RCC-MRx type P damage assessment methodologies for the design of nuclear fusion reactor components

Abstract

The RCC-MRx (Design and Construction Rules for mechanical components of nuclear installations: high-temperature, research and fusion reactors) code is developed by the French Association for Design, Construction and Surveillance Rules of Nuclear Power Plant Components (AFCEN). RCC-MRx differentiates between the different type of component damage depending on the type of load set. A constant steady load results in Type P damage while a cyclic time varying load results in Type S damage. The work presented here deals with Type P damages. Two failure modes are of interest: immediate excessive deformation and immediate plastic instability. To prevent these failure modes, RCC-MRx presents an elastic, limit analysis and an elastoplastic approach.
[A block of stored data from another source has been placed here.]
# Values estimated by a neural network for real and hypothetical materials (not calculations)

Cs5K3BaTi2O9 [P-1], interstitial O / ML-HSE06 (remark: further charges may be stable) / (0/+) defect level below the bottom of the conduction band: 3.99 eV
SrMg₆Bi₄ [I4/mmm, No. 139] / ML-r2SCAN+rVV10 / minimum reflectance of the dip: 43.1 %
C₁₈H₁₃Ba₃ [P1̄, No. 2] / ML-r2SCAN+rVV10 shifted to the HSE06 gap / birefringence value (Δn) at λ = 589 nm: 0.32
DyWO₄Br [P1̄, No. 2] / ML-r²SCAN / conduction-band density-of-states effective mass: 2.04 m_0
TaRuRhCu [F-43m] / ML-r²SCAN / Fermi-level DOS including spin-orbit effects: 0.76 per eV per atom
CsAsS₃ [Cmce, No. 64], at T = 300 K / ML-r2SCAN+rVV10 / κ_lat: 0.58 W m⁻¹ K⁻¹
Co₃Hg₄Te₁₈Pd₈ [P4/mmm, No. 123] / ML-r2SCAN+rVV10 / energy of the lowest-lying plasmon: 16.7 eV
Mg3Pt4Zn [I4/mmm] / ML-r²SCAN / net magnetic moment μ: 0.000 μ_B/atom
Ta(SeO₄)F [P1̄, No. 2], at T = 300 K / ML-r2SCAN+U / κ_L,c: 2.51 W m⁻¹ K⁻¹
MnS₂O₅ [C2/c, No. 15] / ML-r2SCAN+U / bandwidth of the spin-wave dispersion: 2.49 meV
HfSnS₃ [P2₁/m, No. 11] / ML-r2SCAN+rVV10 / stiffness matrix element C33: 38 GPa
Y₂AgAuB₂ [P6̄m2, No. 187] / ML-r²SCAN / lightness (L*): 78.7
La₆CoRuMg₂ [Fm3̄m, No. 225] / ML-r²SCAN / minimum reflectance of the dip: 46.3 %
Sc2Cr4GeC4 [C2/m] / ML-r²SCAN / ratio of bulk modulus to shear modulus: 1.60
ordered ZrMg₀.₂Zn₀.₈ [P4/mmm, No. 123] / ML-r²SCAN / energy of the lowest-lying plasmon: 14.9 eV
RhGe₄ [P3₁21, No. 152] / ML-r²SCAN / lightness (L*): 81.7
ordered Rb₀.₅Cs₀.₅AgTe [P3̄m1, No. 164] / ML-HSE06 / predicted lowest direct bandgap including spin-orbit interaction: 1.22 eV
MgPdCu2 [P4/mmm] / ML-r²SCAN / σ_abs/V for a small spherical nanoparticle in water at λ = 400–700 nm: 21.8 μm²/μm³
Sr₄UO₄ [I4/m, No. 87] / ML-r²SCAN / σ_abs/V for a small spherical nanoparticle in water at λ = 400–700 nm: 26.9 μm²/μm³
Zn4As2Se [Cmcm] / ML-r2SCAN shifted to the HSE06 gap / long-wavelength refractive index: 3.32
ordered Sc₃BeSe₀.₅S₁.₅ [C2/m, No. 12] / ML-r²SCAN / reflectivity for light of wavelength 650 nm: 46.9 %
GeTa₂O₆ [P3̄1m, No. 162] / ML-r2SCAN+rVV10 / density ρ: 7.69 g/cm³
In₀.₂₅Ga₀.₇₅As₀.₀₆₂₅P₀.₉₃₇₅/ZnS heterojunction (substrate: In₀.₁₂₅Al₀.₈₇₅As(110)) / ML-HSE06 + spin-orbit coupling / predicted band gap of ZnS: 2.22 eV
Hf₄PdRh₃ [Pm, No. 6] / ML-r²SCAN / stiffness matrix element C66: 67.8 GPa
kagome-staircase Co₃V₂O₈ / ML-r2SCAN+U / net magnetic moment μ: 0.409 μ_B/atom
Np₂Al₆SnIr₃ [R3̄m, No. 166] / ML-r²SCAN / predicted band gap including spin-orbit coupling: 0.00 eV
CuFeAu₂ [I4/mmm, No. 139] / ML-r²SCAN / degree of spin polarisation at the Fermi energy: -34 %
Sr₈N₄Te [F4̄3m, No. 216] / ML-r²SCAN / average phonon frequency: 172 cm-1
KPaAs₂ [R3̄m, No. 166] / ML-r2SCAN + spin-orbit coupling / conduction-electron spin splitting: 0.0 meV
Na₂Ca₆Zn₄In₉Sn₃ [P4/mbm, No. 127] / ML-r²SCAN / product of resistivity and electron mean free path along the least favourable axis: 56 ×10⁻¹⁶ Ω m²
Rb₂SrAl₄Si₄O₁₆ [Iba2, No. 45] / ML-r2SCAN shifted to the HSE06 gap / refractive index along the c axis at 589 nm: 1.55
Sn3Ga3O7F [Cc] / ML-r²SCAN / E_coh (SOC): 4.55 eV per atom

# ML estimates for known or invented materials

[ML-r2SCAN+D4] Ge3Sb4O12 (110) surface (I-43d): E_surf = 0.9 J/m^2
[ML-hybrid DFT (HSE06)] CdGeAs2 (I-42d), V(As) (remark: further charges may be stable): (0/-) CTL above the VBM = 0.2 eV
[ML-r2SCAN+rVV10] monolayer GaTe on Zn(10-10): Wad (unrelaxed) = 0.3 J/m^2
[ML-hybrid DFT (HSE06)] NaNiPO4 (P21/c): electronic part of the relative permittivity (εel) = 2.7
Machine-learning estimates for materials that may not exist.

[ML-r²SCAN] cubic CoNiZnAl (#216): largest atomic moment = 1.15 μB
[ML-r2SCAN+U] monoclinic MnSb₃(PO₄)₄ (#6): largest atomic moment = 3.59 μB
[ML-r²SCAN] tetragonal TiMnIrAl (#119): largest atomic moment = 3.70 μB
[ML-r2SCAN+U] tetragonal Sr₆Mn₂Fe₂O₁₃ (#123): largest atomic moment = 3.68 μB
[ML-HSE] cubic Gd₂MnGeO₇ (#227): largest atomic moment = 7.0 μB
[ML-r²SCAN] tetragonal Ti₄MoC₅ (#87): largest atomic moment = 0.218 μB
[ML-r²SCAN] cubic GaIr₄S₈ (#216): largest atomic moment = 0.133 μB
[ML-r2SCAN+U] monoclinic Ga₄Cu₃B₂O₁₂ (#4): largest atomic moment = 0.73 μB
[ML-r2SCAN+U] hexagonal FeLa₂Ga₂O₆N (#186): largest atomic moment = 3.77 μB
[ML-r2SCANh] tetragonal GaCoMoO₇ (#123): largest atomic moment = 1.42 μB
[ML-r²SCAN] rhombohedral Ca₂Mn₂YN₅ (#166): largest atomic moment = 2.49 μB
[ML-r2SCAN+U] orthorhombic Na₆NiO₄ (#36): largest atomic moment = 1.58 μB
At the ML-r²SCAN level, the AsP (111) surface (P213) (from the bulk band edges) shows an ionization potential of 5.4 eV.
According to ML-r²SCAN, Ga5O12Tl3 (Cm) has an electronic permittivity by r2SCAN of 4.9.
At the ML-r²SCAN level, the (001) surface of Na5AgCl6 (C2/m) shows a surface energy of 0.3 J/m².
At the ML-r²SCAN+rVV10 level, monolayer MoS2 on Cu3Au(111) shows a unrelaxed work of separation of 0.8 J/m².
Neural-network predictions

formula  symmetry  functional  electron effective mass mn* (density of states) [m_e]
Ca₇MgZr₇GeF₄₈  P2₁, monoclinic  ML-r²SCAN  13.9
Fe₂CsO₂(BO₃)  Pbam, orthorhombic  ML-r²SCAN+U  14.9
SnY2Se4  Pnma  ML-r²SCAN+rVV10  1.71
YCuSeS  P3̄, trigonal  ML-r²SCAN  1.47
Pb₂SnS₃  Imm2, orthorhombic  ML-r²SCAN+rVV10  0.35
Cs₃YSb₂O₆  P3̄m1, trigonal  ML-r²SCAN  2.30
NaGeCl₃  R3c, rhombohedral  ML-r²SCAN+rVV10  3.1
Ba3Hf2O7  I4/mmm  ML-r²SCAN  1.13
Na₇V₇Hg₇PtO₃₀  P4̄2₁m, tetragonal  ML-r²SCAN+rVV10  2.59
Si8H18O12U  P-1  ML-r²SCAN+rVV10  26.4
LiSn₂Cl₆  C2/m, monoclinic  ML-r²SCAN+U+rVV10  2.10
Li₃CaCuTcF₁₄  Imma, orthorhombic  ML-r²SCAN  12.5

| Crystal | Symmetry | Functional | Result |
|---|---|---|---|
| As4SiSnZn2 | I-4 | ML-r2SCAN meta-GGA | optical permittivity ε_opt 12.0 |
| MgAl4HgSe8 | P31c | ML-r²SCANh | optical permittivity ε_opt 5.69 |
| Ge3O12Y4 | Cm | ML-r2SCAN meta-GGA | high-frequency dielectric constant ε∞ (r2SCAN) 3.64 |
| cerium zirconium oxide Ce4ZrO10 | R-3m | ML-PBE0 | optical permittivity ε_opt 5.54 |
| LuMnGa2S6 | Pmn21 | ML-r2SCAN meta-GGA | high-frequency dielectric constant ε∞ (r2SCAN) 7.64 |
| neodymium lutetium fluoride NdLuF6 | P321 | ML-HSE06 hybrid DFT | optical permittivity ε_opt 2.46 |
| CdFe2H2Nb2O10 | C2/c | ML-PBEsol+U, on the structure from r²SCAN+U | optical permittivity ε_opt 5.61 |
| cesium tin sulfide Cs2Sn2S3 | C2/c | ML-r²SCAN and r²SCAN+rVV10 | optical permittivity ε_opt 4.91 |
| BO4SrTl | Ccc2 | ML-r2SCAN meta-GGA | optical permittivity ε_opt 3.81 |
| ZnAlAsTe | P1 | ML-HSE06 hybrid DFT | optical permittivity ε_opt 8.1 |
| Cu2Mg2O14Si5 | C2/c | ML-r²SCAN+U and HSE06 | optical permittivity ε_opt 2.63 |
| Zn2Al2S5 | P63mc | ML-r2SCAN meta-GGA | high-frequency dielectric constant ε∞ (r2SCAN) 5.53 |
| palladium tin oxide Pd3SnO8 | Cmmm | ML-r2SCAN meta-GGA | optical permittivity ε_opt 10.4 |
| iron platinum oxide Fe2Pt2O7 | P-1 | ML-HSE06 hybrid DFT | optical permittivity ε_opt 7.02 |
| BeMgGe2P4 | I-4 | ML-r2SCAN meta-GGA | optical permittivity ε_opt 9.3 |
| RbSrVSe4 | P21/m | ML-r2SCAN meta-GGA | high-frequency dielectric constant ε∞ (r2SCAN) 5.35 |
| O8SeTi3 | R-3m | ML-HSE06 hybrid DFT | optical permittivity ε_opt 5.41 |
| Sc3AlBr2O5 | P4/nmm | ML-r2SCAN meta-GGA | optical permittivity ε_opt 3.90 |
| hafnium tin oxide HfSn3O8 | Pmn21 | ML-r²SCANh | optical permittivity ε_opt 4.01 |
| DyAgTe2 | P-421m | ML-HSE06 hybrid DFT | optical permittivity ε_opt 9.2 |
| Ba3HfO10PPb2 | Cm | ML-HSE06 hybrid DFT | optical permittivity ε_opt 4.25 |
| C6H7Br2N | P21/c | ML-HSE06 hybrid DFT | optical permittivity ε_opt 3.04 |
| potassium yttrium selenide KYSe2 | R-3m | ML-r²SCAN and r²SCAN+rVV10 | optical permittivity ε_opt 5.00 |
| IMn2O18Sc2Te2V | P-1 | ML-r2SCAN meta-GGA | high-frequency dielectric constant ε∞ (r2SCAN) 4.83 |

The elastic approach is guaranteed to give a safe but highly conservative design. The limit and elastoplastic approach require more computational effort and requires the availability of the relevant material properties. The latter approach leads to less conservative but still safe designs. Having a structurally safe and less conservative design is most of the time preferred because of issues of sustainability and cost. RCC-MRx has primarily been written for fission type nuclear reactors and process pressure vessels rather than for nuclear fusion reactors. Fusion reactors differ from fission ones both in the type of loading and also in the type of geometry. Some fusion reactor components have a box type shape rather than cylindrical or spherical as in fission type reactors and process pressure vessels. RCC-MRx has a section dedicated to the assessment of box type of structures. This paper considers the Type P damage rules for negligible creep and negligible irradiation applied to a simple hollow box section, modelled in cantilever mode under the action of various load sets. The results indicate that elastic analysis is the most conservative. Also, depending on overall deformation of the structure, the results show that the elastoplastic plastic instability rule limit may be reached before that of the elastoplastic excessive deformation rule. The elastoplastic rule for excessive deformation presents several challenges in its application and is discussed in more detail together with a methodology to overcome these difficulties. The finite element software Ansys® Academic Research Mechanical, Release 2023 R2 is used as the analysis tool.